The reason I'm wibbling on about this now is that I've just witnessed a fairly unpleasant incident at my local Dia supermarket. Dia is owned by Carrefour, and their prices are similar to Lidl or Aldi. It's a no-frills establishment. Ever since I've been shopping at Dia (I avoid their meat, and they don't do fish), I've noticed that whenever I was in a hurry to get in and get out (which is nearly always: I can't stand the place), there would be one or two Chinese with one or two trolleys stacked to the gunwhales with stuff. Not the kind of shopping you do for a household: more the kind you do for your corner shop - 48 x 2 litre bottles of Coca Cola, 6 cases of Heineken, etc. Basically, they were using the place as a wholesaler. This might be ok, but because it's a budget operation, Dia usually doesn't have the staff to operate more than one checkout at a time, and so everyone gets held up while these vast quantities of stuff are being processed.

So, today I was in the usual quite long queue and I could hear shouting at the front of the store. As I got closer to the checkout, I could see a Chinese woman with a trolley being denied entrance by the quite-well-built manageress. I don't know if this signals a new policy by Dia, or if the manageress was just feeling vindictive against this particular woman. But neither of them was giving any ground, and when my modest pile of shopping was halfway through being checked-out, the cashier suddenly locked up the till and she and half of the queue rushed to surround the manageress and the Chinese woman, because they were on the edge of beating each other to a pulp (that's a lie, actually, the Chinese woman would have been slaughtered). Things calmed down a little, the cashier came back, I paid for my stuff, and then had to walk past the combatants. The Chinese woman had started up her yelling once more, and as I passed her I invited her to 'fuck off', and to 'shut the fuck up'. She had no idea what I was saying, but the manageress did.

I might be up for a free bar of chocolate next time I go there.

Sunday, 11 November 2007

La Vuelta del Tornillo [The Turn of the Screw]

This might turn out to be a bit of an anti-Chinese rant. If it does, I apologise. It's actually a rant against people who think that the cheapest possible thing can also be the best thing, even if it doesn't work properly.

What's brought this on, Keefie?

Well, when you move into a new home, you inevitably have to do things like putting up shelves, or hooks, or whatever. And you also have to get all your electrical gadgets working. We shipped a fair amount of electrical stuff from Dubai - computers, monitors, printers, phone chargers, and sundry other stuff. Half of the gadgets have Brit-style 3-pin plugs, and the rest have crappy 2-pin jobbies. It so happens that Spain uses crappy 2-pin jobbies, so we needed to get adaptors for the 3-pin plugs. The sensible place to get adaptors would be a Ferreteria. These are lovely, old-fashioned places that sell ironmongery, hardware, tools etc. Be advised, I have never come across one that sells ferrets. They are almost all family-run, mom 'n' pop type places, which means, of course, that they will not be open at the times when I want to buy the stuff I need - typically Sundays.

So, one Sunday, I want to buy a couple of 3-pin to 2-pin adaptors. All the Ferreterias are shut. But all is not lost; the Chinese we-sell-absolutely-everything-for-your-house shop is open. So I buy the afore-mentioned adaptors, probably for 50 cents each, and I go home and try to use them. By crikey, it's a tight fit to get the 3-pin plug into the front end, and an equally hard struggle to get the 2 pins into the socket. But, it works. Some time later, I naturally need to unplug one device and connect another one, and at this point the front end of the adaptor decides to part company with the back end, leaving a lot of dangerously exposed, electrically live, metalwork in the socket.

# # # #

■ **PROBLEM TO WORK ON**
According to the blog extract on shopping in Spain, which company owns the Dia supermarket?

■ **RECORD SET**

# # # #

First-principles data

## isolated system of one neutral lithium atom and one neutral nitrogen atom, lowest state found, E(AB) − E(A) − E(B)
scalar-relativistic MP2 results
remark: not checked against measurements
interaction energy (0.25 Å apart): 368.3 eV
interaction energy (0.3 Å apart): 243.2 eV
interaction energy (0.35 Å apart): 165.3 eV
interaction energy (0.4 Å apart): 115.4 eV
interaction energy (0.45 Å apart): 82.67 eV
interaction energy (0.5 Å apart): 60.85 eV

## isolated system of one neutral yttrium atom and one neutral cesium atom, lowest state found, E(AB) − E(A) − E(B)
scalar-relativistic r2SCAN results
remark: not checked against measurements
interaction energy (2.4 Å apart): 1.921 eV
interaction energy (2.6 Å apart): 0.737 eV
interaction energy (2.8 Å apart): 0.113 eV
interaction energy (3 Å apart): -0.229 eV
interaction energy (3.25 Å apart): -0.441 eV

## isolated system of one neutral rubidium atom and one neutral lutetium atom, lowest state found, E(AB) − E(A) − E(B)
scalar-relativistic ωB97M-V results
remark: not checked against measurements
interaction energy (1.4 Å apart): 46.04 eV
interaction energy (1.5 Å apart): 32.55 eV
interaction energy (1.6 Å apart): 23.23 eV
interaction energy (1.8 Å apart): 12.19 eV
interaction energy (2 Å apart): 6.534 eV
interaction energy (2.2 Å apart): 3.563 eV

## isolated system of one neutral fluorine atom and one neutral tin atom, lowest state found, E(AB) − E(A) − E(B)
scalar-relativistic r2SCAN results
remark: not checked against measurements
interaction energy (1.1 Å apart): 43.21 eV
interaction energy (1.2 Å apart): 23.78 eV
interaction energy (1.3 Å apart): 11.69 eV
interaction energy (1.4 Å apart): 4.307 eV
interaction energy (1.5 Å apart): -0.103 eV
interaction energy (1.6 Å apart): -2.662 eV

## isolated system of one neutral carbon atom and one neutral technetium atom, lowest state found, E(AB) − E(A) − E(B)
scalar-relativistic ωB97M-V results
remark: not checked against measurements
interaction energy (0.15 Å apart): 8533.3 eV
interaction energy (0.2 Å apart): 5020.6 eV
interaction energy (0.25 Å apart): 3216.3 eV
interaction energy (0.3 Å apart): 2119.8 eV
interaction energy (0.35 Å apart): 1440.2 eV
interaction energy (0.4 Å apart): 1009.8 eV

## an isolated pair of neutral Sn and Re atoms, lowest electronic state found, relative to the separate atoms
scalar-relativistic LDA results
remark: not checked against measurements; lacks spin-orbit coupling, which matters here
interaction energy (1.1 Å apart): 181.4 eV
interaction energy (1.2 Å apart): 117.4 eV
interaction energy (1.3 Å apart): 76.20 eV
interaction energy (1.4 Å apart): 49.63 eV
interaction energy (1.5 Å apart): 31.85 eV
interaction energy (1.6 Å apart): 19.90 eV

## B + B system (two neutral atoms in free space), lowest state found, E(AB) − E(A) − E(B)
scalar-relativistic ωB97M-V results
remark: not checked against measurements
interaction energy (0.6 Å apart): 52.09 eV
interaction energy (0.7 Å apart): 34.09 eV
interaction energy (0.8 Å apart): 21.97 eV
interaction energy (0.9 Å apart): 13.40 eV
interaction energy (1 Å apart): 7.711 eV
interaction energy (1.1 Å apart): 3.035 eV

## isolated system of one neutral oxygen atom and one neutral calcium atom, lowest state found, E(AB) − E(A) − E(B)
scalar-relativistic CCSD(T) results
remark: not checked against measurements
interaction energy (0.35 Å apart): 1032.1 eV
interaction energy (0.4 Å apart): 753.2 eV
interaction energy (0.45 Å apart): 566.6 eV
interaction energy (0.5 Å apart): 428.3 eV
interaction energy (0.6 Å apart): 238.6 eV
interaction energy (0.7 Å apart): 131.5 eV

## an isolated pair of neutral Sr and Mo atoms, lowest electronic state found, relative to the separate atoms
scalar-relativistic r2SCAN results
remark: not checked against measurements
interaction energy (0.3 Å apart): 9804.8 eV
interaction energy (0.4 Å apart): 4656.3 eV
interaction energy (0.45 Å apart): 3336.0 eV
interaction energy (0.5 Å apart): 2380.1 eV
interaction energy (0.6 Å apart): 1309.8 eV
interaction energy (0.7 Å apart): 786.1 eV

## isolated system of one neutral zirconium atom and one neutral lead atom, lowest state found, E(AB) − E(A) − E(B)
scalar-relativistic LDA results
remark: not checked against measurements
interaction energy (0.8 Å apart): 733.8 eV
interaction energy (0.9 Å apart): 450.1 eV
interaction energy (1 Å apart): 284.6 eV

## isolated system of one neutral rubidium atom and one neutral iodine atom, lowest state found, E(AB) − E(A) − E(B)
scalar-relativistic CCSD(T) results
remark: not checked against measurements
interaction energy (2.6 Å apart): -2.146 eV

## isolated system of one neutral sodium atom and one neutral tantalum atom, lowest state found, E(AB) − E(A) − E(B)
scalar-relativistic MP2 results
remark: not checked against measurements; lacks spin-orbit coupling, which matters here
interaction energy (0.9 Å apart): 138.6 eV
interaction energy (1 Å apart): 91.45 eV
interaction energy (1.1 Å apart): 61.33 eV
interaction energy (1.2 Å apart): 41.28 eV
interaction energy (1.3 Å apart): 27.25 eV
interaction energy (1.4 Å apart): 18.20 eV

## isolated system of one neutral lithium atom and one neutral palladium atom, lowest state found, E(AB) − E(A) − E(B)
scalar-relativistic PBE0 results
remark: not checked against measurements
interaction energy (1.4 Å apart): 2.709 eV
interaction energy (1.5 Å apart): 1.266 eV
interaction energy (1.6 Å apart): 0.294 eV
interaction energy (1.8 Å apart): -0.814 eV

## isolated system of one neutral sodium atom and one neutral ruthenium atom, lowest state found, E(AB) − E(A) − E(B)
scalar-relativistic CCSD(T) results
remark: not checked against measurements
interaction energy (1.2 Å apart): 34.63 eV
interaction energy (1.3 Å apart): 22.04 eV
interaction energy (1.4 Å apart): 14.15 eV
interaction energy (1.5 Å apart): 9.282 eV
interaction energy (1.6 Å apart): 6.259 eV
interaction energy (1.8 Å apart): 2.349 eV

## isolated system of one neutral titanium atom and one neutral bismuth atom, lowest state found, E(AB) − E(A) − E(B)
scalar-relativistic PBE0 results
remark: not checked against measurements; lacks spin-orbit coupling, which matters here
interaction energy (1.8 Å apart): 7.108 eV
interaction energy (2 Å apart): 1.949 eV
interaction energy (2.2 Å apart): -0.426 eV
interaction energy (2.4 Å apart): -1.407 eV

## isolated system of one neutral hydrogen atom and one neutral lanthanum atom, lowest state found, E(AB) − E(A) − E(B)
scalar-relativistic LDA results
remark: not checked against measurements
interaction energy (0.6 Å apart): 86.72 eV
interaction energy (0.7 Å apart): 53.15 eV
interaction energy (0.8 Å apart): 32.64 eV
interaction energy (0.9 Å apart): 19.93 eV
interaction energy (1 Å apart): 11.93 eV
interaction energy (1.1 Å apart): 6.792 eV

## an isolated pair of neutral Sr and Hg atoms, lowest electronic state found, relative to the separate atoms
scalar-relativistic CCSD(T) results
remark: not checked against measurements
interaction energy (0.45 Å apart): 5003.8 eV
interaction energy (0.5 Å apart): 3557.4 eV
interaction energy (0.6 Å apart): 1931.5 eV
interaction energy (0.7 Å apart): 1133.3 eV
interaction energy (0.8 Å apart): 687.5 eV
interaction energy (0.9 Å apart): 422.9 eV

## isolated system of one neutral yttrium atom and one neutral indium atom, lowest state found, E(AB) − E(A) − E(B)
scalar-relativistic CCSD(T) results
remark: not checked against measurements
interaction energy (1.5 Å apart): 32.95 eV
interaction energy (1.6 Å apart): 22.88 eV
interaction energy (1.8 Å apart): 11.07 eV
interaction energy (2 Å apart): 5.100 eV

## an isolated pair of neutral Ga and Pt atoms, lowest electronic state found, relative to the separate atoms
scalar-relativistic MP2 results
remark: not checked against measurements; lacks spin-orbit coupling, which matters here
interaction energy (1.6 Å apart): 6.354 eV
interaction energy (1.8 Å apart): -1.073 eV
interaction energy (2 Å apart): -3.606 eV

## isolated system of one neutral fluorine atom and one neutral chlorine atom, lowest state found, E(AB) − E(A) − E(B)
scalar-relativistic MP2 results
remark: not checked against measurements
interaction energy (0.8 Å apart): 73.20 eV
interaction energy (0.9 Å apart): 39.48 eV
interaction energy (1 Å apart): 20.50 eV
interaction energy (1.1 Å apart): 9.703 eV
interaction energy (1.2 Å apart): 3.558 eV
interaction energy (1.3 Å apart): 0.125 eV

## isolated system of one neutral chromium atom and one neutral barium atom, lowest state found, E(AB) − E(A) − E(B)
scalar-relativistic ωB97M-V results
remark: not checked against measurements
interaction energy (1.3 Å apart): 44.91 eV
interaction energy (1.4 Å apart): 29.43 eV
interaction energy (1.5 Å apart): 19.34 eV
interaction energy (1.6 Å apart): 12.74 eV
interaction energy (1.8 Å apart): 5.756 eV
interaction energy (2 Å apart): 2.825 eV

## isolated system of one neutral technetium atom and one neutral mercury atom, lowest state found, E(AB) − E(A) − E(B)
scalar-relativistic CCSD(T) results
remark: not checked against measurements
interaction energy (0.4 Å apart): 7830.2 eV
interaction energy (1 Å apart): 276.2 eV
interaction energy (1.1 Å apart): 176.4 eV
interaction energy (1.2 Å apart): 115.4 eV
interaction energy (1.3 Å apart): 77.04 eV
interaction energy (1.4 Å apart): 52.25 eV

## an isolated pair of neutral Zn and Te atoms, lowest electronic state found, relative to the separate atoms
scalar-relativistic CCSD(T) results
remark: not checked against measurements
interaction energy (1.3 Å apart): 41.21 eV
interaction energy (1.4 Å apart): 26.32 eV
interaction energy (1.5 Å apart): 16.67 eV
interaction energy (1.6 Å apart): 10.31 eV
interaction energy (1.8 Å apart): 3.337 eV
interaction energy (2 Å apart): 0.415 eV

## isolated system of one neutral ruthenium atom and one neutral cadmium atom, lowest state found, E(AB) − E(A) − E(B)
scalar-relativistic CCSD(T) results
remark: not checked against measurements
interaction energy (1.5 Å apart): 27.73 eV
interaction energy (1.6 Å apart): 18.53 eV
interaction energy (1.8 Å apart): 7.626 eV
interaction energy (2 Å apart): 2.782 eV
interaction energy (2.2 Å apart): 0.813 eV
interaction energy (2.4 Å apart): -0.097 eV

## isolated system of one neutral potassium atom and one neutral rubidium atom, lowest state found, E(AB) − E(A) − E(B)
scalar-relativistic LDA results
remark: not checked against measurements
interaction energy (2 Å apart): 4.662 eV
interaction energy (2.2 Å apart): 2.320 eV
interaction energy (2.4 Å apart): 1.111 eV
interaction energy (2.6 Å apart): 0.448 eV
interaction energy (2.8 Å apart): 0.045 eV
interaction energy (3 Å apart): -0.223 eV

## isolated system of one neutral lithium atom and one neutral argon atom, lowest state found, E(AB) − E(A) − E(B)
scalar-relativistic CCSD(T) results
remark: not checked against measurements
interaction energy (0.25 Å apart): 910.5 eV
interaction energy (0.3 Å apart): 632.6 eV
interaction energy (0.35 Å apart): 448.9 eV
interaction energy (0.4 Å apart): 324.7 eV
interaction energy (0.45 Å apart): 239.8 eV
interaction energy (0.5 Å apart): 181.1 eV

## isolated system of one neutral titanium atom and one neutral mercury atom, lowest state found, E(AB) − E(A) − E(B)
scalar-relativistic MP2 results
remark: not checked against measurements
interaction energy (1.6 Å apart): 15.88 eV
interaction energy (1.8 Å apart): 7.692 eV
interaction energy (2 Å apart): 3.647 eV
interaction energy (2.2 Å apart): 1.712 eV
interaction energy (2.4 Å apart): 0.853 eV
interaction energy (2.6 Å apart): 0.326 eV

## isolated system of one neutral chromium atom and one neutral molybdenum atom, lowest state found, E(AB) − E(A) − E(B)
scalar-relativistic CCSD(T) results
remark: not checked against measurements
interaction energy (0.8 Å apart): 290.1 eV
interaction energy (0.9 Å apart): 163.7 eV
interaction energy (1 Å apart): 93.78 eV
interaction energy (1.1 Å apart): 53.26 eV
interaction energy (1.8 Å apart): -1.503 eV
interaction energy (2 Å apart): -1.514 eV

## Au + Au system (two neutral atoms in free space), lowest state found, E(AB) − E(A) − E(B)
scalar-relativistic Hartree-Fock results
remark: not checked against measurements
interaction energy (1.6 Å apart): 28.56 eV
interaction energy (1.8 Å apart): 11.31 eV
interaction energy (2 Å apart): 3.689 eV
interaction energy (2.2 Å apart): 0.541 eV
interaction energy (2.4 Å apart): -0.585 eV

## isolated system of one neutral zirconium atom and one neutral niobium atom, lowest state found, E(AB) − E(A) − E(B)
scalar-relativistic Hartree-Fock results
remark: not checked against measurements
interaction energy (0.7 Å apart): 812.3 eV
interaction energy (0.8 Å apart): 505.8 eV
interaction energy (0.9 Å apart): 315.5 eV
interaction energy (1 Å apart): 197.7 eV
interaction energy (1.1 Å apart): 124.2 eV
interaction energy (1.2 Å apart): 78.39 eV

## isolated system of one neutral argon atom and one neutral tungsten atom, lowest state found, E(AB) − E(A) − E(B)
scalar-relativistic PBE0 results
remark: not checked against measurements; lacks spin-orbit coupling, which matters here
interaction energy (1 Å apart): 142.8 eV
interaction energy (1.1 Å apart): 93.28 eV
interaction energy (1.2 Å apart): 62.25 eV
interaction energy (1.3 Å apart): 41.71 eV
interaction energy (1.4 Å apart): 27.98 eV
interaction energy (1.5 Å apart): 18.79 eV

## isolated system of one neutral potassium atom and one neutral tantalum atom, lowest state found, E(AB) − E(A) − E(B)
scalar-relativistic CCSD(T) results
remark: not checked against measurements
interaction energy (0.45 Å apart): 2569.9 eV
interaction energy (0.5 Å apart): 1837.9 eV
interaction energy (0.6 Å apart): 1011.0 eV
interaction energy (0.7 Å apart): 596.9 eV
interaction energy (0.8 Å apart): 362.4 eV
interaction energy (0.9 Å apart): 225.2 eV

# # # #

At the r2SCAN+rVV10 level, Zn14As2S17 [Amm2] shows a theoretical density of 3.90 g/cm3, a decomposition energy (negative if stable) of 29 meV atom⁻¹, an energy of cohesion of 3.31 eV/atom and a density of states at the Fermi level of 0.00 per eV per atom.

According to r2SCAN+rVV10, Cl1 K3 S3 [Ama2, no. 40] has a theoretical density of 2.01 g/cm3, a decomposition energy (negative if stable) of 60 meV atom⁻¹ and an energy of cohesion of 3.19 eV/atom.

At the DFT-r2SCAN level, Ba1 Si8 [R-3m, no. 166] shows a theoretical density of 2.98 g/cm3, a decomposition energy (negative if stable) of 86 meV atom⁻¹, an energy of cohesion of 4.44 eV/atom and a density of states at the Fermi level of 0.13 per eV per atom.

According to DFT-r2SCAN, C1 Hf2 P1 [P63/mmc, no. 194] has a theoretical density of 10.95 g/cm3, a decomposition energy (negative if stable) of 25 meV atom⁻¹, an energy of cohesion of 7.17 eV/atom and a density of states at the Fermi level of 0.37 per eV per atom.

# # # #

■ **WORKED SOLUTION**
Carrefour